Fugitive dusts can be a source of threats to the health and safety of miners and communities. The particular threat is dependent on the type of dust. Coal, silica and metallic dusts have been associated with serious health consequences. When mineral operations take place close to populated communities, effects on the general public, livestock, and vegetation are major issues. Fugitive dusts also have the potential to affect production and productivity in a number of ways: they can cause poor visibility for operators; they affect the moving parts of machinery, leading to failures, downtime and repairs; dusts can settle on various surfaces and structures, creating both waste and a need for regular clean-up. Finally, they can be a public relations nightmare, a major cause for bad publicity, damaging the image of mining companies in the local and national media.
An additional concern to the mining industry is the potential for fugitive dust to contain metals. Along with total suspended solids, metals are also regulated and must be assessed as a component of a site’s fugitive emissions. In addition, many mine sites in arctic regions often undergo strong atmospheric inversions during the winters, which are characterized by extremely cold temperatures and little wind, conditions that tend to intensify the effects of fugitive emissions. These inversions are common during Arctic winters due to a lack of insolation and atmospheric conditions. In general, fine dust seems to be generated more often in the winter due to freeze-dry conditions, from mid-October to May.

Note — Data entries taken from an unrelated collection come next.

ilmenite-type zinc metagermanate, Cu-on-Ge substitution, 1 in 8 by optB86b-vdW+U -> total magnetization of the cell 1.001 μB, maximum local spin moment 0.556 μB
tetragonal lanthanum vanadate (I4<sub>1</sub>/amd, No. 141), Pt-on-vanadium substitution, 25% Pt by DFT-LDA -> total magnetization of the cell 1 μB, maximum local spin moment 0.264 μB
Cs2PdS2 (Immm), Cl substituting for S, 1 in 14 by TASK -> total magnetization of the cell 1 μB, maximum local spin moment 0.518 μB
Mg2CdZnO4 (P4/mmm), neutral Cd vacancy, 32-atom cell by DFT-LDA (remark: doubtful: the moment doesn't fit the electron count, so bands are partly filled on this k-mesh) -> total magnetization of the cell 0.895 μB, maximum local spin moment 0.134 μB
Na3MgHP2O8 (P-1), neutral P vacancy, 45-atom cell by r²SCAN+D3(BJ) -> total magnetization of the cell 1 μB, maximum local spin moment 0.841 μB
Ag<sub>2</sub>AsCuO<sub>4</sub> (P1, No. 1), H-on-O substitution (site 3 of 4), 1 in 16 by AK13 -> total magnetization of the cell 1 μB, maximum local spin moment 0.585 μB
AlGaS<sub>2</sub>Se (Cm, No. 8), neutral Al-site vacancy, 30-atom cell by PBE0 (remark: doubtful) -> total magnetization of the cell 0.500 μB, maximum local spin moment 0.139 μB
BrCl<sub>2</sub>HRb<sub>4</sub> (P2/m, No. 10), neutral Rb-site vacancy (next to 2 Br, 3 Cl and 1 H), 32-atom cell by WC (remark: doubtful: the moment doesn't fit the electron count, so bands are partly filled on this k-mesh) -> total magnetization of the cell 0.737 μB, maximum local spin moment 0.377 μB
2H-tungsten telluride (P6<sub>3</sub>/mmc, No. 194), Ge-on-W substitution, 1 in 8 by HSE12s (remark: doubtful) -> total magnetization of the cell 0.500 μB, maximum local spin moment 0.058 μB
niobium diselenide (P6<sub>3</sub>/mmc, No. 194), Ti-on-Nb substitution (site 2 of 2), 8.33% Ti by HSE06 hybrid DFT -> total magnetization of the cell 5.345 μB, maximum local spin moment 0.645 μB
GeInS<sub>4</sub>Y (P2<sub>1</sub>, No. 4), Br-on-S substitution (site 1 of 4), 1 in 16 by DFT-LDA -> total magnetization of the cell 0.974 μB, maximum local spin moment 0.147 μB
hexagonal tungsten disilicide (P6<sub>2</sub>22, No. 180), Er-on-W substitution, 1 in 9 by mBEEF (remark: doubtful) -> total magnetization of the cell 2.732 μB, maximum local spin moment 2.574 μB
Pt<sub>3</sub>S<sub>4</sub>Se<sub>4</sub>V, In-on-Pt substitution (next to 3 S and 3 Se) in a sheet, 1 in 9 by r2SCAN meta-GGA -> total magnetization of the cell 2 μB, maximum local spin moment 1.093 μB
CaZrSi2O7 (C2), Ga substituting for Si, 1 in 6 by DFT (PBEsol) -> total magnetization of the cell 1 μB, maximum local spin moment 0.190 μB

As opposed to dust sources in other industrial activities, dust sources in mining are several, spatially distributed, generally non-point and present several challenges to successful dust control. The amount and the characteristics of the dusts generated and dispersed are affected by a number of natural and cultural factors such as the topography, meteorological conditions, dust sources and the amount of dust produced determined by such factors as material mined, mining method, and methods used to load and haul the mined materials, as well as the control measures in place. While haul roads account for the bulk of fugitive dust (over 80%), all operations such as top soil removal, drilling, blasting, loading and dumping generate and entrain dust. Particle sizes ranges from under 10 microns to over 100 microns. Though programs for dust control incorporate well-known methods of prevention, suppression, reduction and isolation strategies, often in combination, it has been difficult to fully control the generation and entrainment of dust.
The entrained dust is dispersed by small-scale airflows and transported to farther distances by larger scale airflows. This dispersion and transport by wind in an open-pit environment is a complex process, making the open-pit airborne dust assessment and control very challenging. Developing more effective methods for dust control requires the application of computer-oriented mathematical simulation models of pollutant dispersion.
While governmental agencies in the U.S. and elsewhere are in the forefront of atmospheric dispersion modeling, much of their work is focused on large-scale regional or global issues affecting public policy and safety. For example, The U.S. EPA has developed and approved models such as AERMOD, CALPUFF and ISC3 for atmospheric dispersion studies and these have been applied extensively in many industrial settings in both United States and abroad. Reed (2005) has provided an excellent summary of significant dust dispersion models for mining operations, noting the importance of variability of airflow velocities and directions in surface mining and the difficulty in interpreting model results. The performance of these models when applied to surface mining sources has been questionable, often over-predicting concentrations (Cole and Zapert, 1995; Long, 2011).
Advances in mathematical and computer fields in recent years have enabled better modeling of the dust dispersion phenomenon around mines using computational fluid dynamics (CFD). However, there is a need for a good understanding of the physical, mathematical and computational aspects and limitations. The importance of the location of the emission sources, the direction and strength of the prevailing wind, and the pit configuration were identified as major factors by Lowndes et al. (2008) in their CFD model study of dust dispersion in a limestone quarry. Silvester et al. (2009) developed and applied a computational fluid dynamics (CFD) model to study the dispersion and deposition of fugitive mineral dust particles generated during rock blasting operations. While this study concluded that depending on the location of the bench blast within the quarry and the direction of the wind, a mass fraction of between 0.3 and 0.6 of the emitted mineral particles was retained within the quarry, the stability of the prevailing atmospheric conditions would also be an influencing factor on deposition. Flores et al. (2013, 2014) applied a CFD modeling approach to study dust dispersion in the Chuquicamata copper open pit. Matejicek et al. (2008) discussed the need to manage a wide range of spatio-temporal data and numerical simulations to study the impact of dust transport on communities; their case study used spatial data from 3D laser scanners, GPS measurements, meteorological observations, and results from numerical models to perform a risk assessment of dust deposition in areas of interest.
This brief literature review underscores the need for more comprehensive data collection and analytical procedures to address the surface mine dust dispersion problem. Indeed, Reed explicitly notes in his specific study of mining dispersion models that dust dispersion modeling of mining facilities needs to be advanced (2005). This proposal outlines a new approach combining several advances in computer modeling, data collection and analytical procedures to design dust control and dispersion plans for open pit mines.